* Task directions *
What do the lines say from the start of the entries through the one containing "0) 2.11 Å \\"? Repeat them exactly.

* Input *
--

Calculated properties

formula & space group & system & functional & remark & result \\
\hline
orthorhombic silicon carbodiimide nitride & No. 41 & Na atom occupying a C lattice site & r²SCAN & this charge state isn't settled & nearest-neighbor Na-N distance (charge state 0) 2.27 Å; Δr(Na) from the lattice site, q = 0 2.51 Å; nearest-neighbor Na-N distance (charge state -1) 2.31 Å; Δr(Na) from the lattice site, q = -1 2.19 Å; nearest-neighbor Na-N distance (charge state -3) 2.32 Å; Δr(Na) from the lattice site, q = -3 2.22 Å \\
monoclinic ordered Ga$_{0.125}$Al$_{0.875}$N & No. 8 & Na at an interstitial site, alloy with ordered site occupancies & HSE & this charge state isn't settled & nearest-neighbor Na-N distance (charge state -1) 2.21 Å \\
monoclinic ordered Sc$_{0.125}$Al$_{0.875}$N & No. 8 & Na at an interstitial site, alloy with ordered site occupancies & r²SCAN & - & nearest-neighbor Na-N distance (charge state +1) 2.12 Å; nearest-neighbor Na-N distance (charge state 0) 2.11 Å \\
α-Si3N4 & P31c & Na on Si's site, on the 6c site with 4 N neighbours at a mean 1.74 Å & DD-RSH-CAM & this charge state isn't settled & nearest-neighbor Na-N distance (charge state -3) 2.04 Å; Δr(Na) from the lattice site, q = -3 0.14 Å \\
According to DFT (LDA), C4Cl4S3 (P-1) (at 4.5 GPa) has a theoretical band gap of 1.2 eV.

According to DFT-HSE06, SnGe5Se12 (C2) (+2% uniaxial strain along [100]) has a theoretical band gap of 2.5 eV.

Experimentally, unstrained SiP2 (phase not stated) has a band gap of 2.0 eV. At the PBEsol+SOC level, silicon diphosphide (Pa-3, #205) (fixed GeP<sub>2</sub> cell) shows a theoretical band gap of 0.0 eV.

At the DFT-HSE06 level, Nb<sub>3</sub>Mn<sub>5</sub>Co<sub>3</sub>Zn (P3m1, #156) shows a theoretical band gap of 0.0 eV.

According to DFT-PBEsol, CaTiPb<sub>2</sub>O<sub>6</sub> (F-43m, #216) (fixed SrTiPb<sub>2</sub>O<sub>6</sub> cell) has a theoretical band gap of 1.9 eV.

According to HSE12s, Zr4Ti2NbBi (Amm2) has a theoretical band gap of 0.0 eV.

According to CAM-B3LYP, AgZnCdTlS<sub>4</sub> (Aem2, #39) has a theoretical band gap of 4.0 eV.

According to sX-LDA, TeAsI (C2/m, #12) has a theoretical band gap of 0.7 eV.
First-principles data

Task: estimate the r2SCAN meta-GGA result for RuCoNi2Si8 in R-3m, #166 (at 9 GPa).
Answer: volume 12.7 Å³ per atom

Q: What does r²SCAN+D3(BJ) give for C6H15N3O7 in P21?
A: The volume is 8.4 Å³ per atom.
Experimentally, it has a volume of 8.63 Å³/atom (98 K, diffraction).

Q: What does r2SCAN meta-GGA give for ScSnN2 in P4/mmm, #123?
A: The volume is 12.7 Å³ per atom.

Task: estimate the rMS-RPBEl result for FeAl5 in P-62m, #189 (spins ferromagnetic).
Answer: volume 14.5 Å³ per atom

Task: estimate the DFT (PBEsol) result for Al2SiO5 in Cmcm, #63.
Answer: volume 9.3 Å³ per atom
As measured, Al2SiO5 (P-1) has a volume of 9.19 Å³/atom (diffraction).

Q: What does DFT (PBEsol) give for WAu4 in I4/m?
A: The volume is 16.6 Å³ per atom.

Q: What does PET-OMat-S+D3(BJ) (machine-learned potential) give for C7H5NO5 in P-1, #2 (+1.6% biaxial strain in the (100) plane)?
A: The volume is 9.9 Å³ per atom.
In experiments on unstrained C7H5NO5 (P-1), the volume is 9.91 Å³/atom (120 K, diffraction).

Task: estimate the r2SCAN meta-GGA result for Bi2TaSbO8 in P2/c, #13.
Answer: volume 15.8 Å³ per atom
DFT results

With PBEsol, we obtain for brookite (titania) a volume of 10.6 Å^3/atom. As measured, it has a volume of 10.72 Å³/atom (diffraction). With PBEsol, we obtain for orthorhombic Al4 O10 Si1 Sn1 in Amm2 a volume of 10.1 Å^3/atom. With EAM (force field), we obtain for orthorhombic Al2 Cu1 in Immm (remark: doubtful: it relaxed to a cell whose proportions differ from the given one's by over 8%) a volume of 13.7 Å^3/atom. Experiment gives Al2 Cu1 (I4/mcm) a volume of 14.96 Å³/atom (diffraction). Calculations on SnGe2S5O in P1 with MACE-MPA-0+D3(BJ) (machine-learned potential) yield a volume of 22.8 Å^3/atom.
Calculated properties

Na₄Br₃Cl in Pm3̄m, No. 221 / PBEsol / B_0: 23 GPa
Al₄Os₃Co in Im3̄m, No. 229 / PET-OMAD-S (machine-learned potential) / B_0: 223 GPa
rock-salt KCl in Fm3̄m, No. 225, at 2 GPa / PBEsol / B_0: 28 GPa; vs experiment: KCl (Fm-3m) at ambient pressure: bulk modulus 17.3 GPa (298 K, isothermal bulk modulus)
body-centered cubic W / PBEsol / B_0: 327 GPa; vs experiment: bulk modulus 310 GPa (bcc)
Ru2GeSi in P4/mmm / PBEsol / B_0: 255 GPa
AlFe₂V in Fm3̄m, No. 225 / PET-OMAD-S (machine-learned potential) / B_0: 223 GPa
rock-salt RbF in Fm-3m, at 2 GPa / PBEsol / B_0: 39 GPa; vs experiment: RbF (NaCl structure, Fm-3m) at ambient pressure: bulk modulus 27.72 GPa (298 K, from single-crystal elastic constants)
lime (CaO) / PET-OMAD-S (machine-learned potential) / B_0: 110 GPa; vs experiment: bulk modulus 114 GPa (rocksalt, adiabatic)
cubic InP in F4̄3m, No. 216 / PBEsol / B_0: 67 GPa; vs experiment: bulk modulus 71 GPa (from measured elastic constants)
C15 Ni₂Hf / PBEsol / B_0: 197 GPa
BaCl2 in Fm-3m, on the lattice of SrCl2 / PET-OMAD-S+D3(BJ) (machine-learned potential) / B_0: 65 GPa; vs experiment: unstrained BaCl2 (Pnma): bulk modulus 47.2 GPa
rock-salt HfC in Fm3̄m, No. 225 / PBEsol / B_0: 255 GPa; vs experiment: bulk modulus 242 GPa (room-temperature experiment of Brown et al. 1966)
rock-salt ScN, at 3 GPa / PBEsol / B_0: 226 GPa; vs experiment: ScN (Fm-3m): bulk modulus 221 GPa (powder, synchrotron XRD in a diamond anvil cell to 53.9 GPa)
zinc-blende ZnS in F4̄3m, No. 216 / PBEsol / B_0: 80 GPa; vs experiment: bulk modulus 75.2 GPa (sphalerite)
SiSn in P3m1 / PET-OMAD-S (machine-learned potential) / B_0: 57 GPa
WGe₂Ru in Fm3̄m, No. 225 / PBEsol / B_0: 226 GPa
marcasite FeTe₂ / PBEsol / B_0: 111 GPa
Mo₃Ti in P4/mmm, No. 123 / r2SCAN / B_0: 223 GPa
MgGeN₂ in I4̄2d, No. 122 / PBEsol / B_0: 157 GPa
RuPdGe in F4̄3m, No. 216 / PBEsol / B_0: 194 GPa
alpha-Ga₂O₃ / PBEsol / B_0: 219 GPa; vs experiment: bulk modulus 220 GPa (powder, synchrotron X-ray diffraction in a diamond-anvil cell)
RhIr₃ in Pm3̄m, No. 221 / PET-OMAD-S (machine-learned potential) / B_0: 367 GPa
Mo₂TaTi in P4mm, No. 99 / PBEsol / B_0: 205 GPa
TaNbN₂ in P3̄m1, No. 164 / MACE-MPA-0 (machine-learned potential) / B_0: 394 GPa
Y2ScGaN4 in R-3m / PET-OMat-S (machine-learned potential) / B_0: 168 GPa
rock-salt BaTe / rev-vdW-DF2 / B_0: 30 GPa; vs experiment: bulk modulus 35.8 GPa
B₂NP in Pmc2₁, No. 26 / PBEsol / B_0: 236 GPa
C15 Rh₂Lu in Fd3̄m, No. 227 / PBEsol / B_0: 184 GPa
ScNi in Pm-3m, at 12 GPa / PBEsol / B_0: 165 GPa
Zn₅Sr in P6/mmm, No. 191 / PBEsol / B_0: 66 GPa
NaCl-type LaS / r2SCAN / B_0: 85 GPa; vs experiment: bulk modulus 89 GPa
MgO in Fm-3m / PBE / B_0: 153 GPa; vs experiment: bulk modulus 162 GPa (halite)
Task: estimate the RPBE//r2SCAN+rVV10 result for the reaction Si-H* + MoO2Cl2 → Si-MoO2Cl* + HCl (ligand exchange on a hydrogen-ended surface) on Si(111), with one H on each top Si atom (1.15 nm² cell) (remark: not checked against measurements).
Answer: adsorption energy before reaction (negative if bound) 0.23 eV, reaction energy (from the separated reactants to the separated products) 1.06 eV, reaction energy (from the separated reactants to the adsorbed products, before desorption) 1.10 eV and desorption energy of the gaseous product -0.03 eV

--

* Written response *
Calculated properties

formula & space group & system & functional & remark & result \\
\hline
orthorhombic silicon carbodiimide nitride & No. 41 & Na atom occupying a C lattice site & r²SCAN & this charge state isn't settled & nearest-neighbor Na-N distance (charge state 0) 2.27 Å; Δr(Na) from the lattice site, q = 0 2.51 Å; nearest-neighbor Na-N distance (charge state -1) 2.31 Å; Δr(Na) from the lattice site, q = -1 2.19 Å; nearest-neighbor Na-N distance (charge state -3) 2.32 Å; Δr(Na) from the lattice site, q = -3 2.22 Å \\
monoclinic ordered Ga$_{0.125}$Al$_{0.875}$N & No. 8 & Na at an interstitial site, alloy with ordered site occupancies & HSE & this charge state isn't settled & nearest-neighbor Na-N distance (charge state -1) 2.21 Å \\
monoclinic ordered Sc$_{0.125}$Al$_{0.875}$N & No. 8 & Na at an interstitial site, alloy with ordered site occupancies & r²SCAN & - & nearest-neighbor Na-N distance (charge state +1) 2.12 Å; nearest-neighbor Na-N distance (charge state 0) 2.11 Å \\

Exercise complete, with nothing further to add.